The problem with swimming is you don’t play the game of swimming. It takes anywhere from 20 seconds to two minutes. It gets boring to watch somebody swim for five or six minutes or even 10 minutes because nothing changes very fast.
It’s like watching the paint dry. Anything that happens really quick is boring, because there’s not enough time to establish an interest in that personality.
Why has Phelps become such a personality? It is because we got to watch him swim for eight straight days.
The only man I would compare Phelps to is Usain Bolt.
Bolt is dynamic and very controversial and talks a lot, like a Muhammad Ali, and he also competes in very short events. He also comes from a country that basically doesn’t have very many stars. And so when he becomes the biggest star, then the country helps promote him as well, and then he becomes a big deal, people love him and he becomes the saint and hero.
We have too many saints and we have too many heroes in America. So a Phelps gets absorbed in the Kobe Bryants and the baseball stars, and the golfers.
People try to compare Phelps with me. But I don’t think it could ever be a reality, because I’m 62 and Phelps is 27. If I knew everything I needed to know to beat my competitor and one of my competitors was Phelps, and he too would know everything to beat me, we would have to tie. Nobody would win.
I know for a fact that there will be a lot of focus on doping.

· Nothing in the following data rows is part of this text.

DFT results

BaGeSi5N8 in Cc by HSE06 -> average volume per atom 12.2 A^3/atom
TbNi2Si3 in I4/mmm by r2SCAN -> average volume per atom 15.0 A^3/atom
orthorhombic Se5 Zr1 in Cmcm by optB86b-vdW -> average volume per atom 26.2 A^3/atom
monoclinic F8 Ga4 H3 O4 Rb1 in Cm by HSE06 -> theoretical smallest direct band-gap energy Eg,dir 4.89 eV, theoretical Eg^SOC 4.82 eV
monoclinic Ge1 Li1 Mg7 O32 V15 in Cm by r2SCAN+U -> largest atomic magnetic moment 1.52 Bohr magnetons, magnetisation μ0M 0.00 T, magnetic energy difference ΔE = E_other − EFM (lowest-energy other order) -31 meV per magnetic atom
trigonal Hf1 N3 Y2 in P-3m1 by r2SCAN -> mass density 8.20 g/cc, energy above the lowest-energy combination of other phases 41 meV/atom, atomization energy per atom 6.77 eV atom⁻¹, DOS at the Fermi level 0.16 per eV per atom
tetragonal As2 Cu1 Ga3 Te2 in P-4m2 by r2SCAN+rVV10 -> mass density 5.71 g/cc, energy above the lowest-energy combination of other phases 16 meV/atom, atomization energy per atom 3.41 eV atom⁻¹
Cs2Ba2Ca3H8S2 in I4/mmm by HSE06 -> theoretical bandgap energy 3.51 eV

We know that those performance-enhancing drugs that are on that list are old-school and haven’t normally been taken by elite athletes in a number of years.
That’s the safe bet, that if it’s not on that list, you can take anything you want. That sort of migrated into the thinking and the mindset of athletes that, that’s what they need to do.
And the reason that they need to do that is because they want to keep those major contracts that they have with those corporations. Back in my day there was no incentive, you couldn’t take a penny to be a professional athlete or you wouldn’t be able to perform in the Olympic Games.
A lot will be made about the fact that the Games are in London and so on and so forth. People will keep comparing Beijing in 2008 with London.
Frankly the athletes really don’t care where the Games are.
But viewing from a distance it is good to see Olympics going to Beijing in 2008 and Rio de Janeiro in 2016.
I think it’s a great idea to move the Games from city to city. Cities become names in sports because of the Olympics. It becomes synonymous with the city name, it’s pretty incredible actually.
My life post my active swimming career still revolves a little bit around swimming.
I am writing this column many years after my retirement because it enlightens the readers and the listeners to understand maybe a little bit more of an insight, from a personal point of view, from somebody that’s been there such as myself. For that reason alone, I enjoy doing it.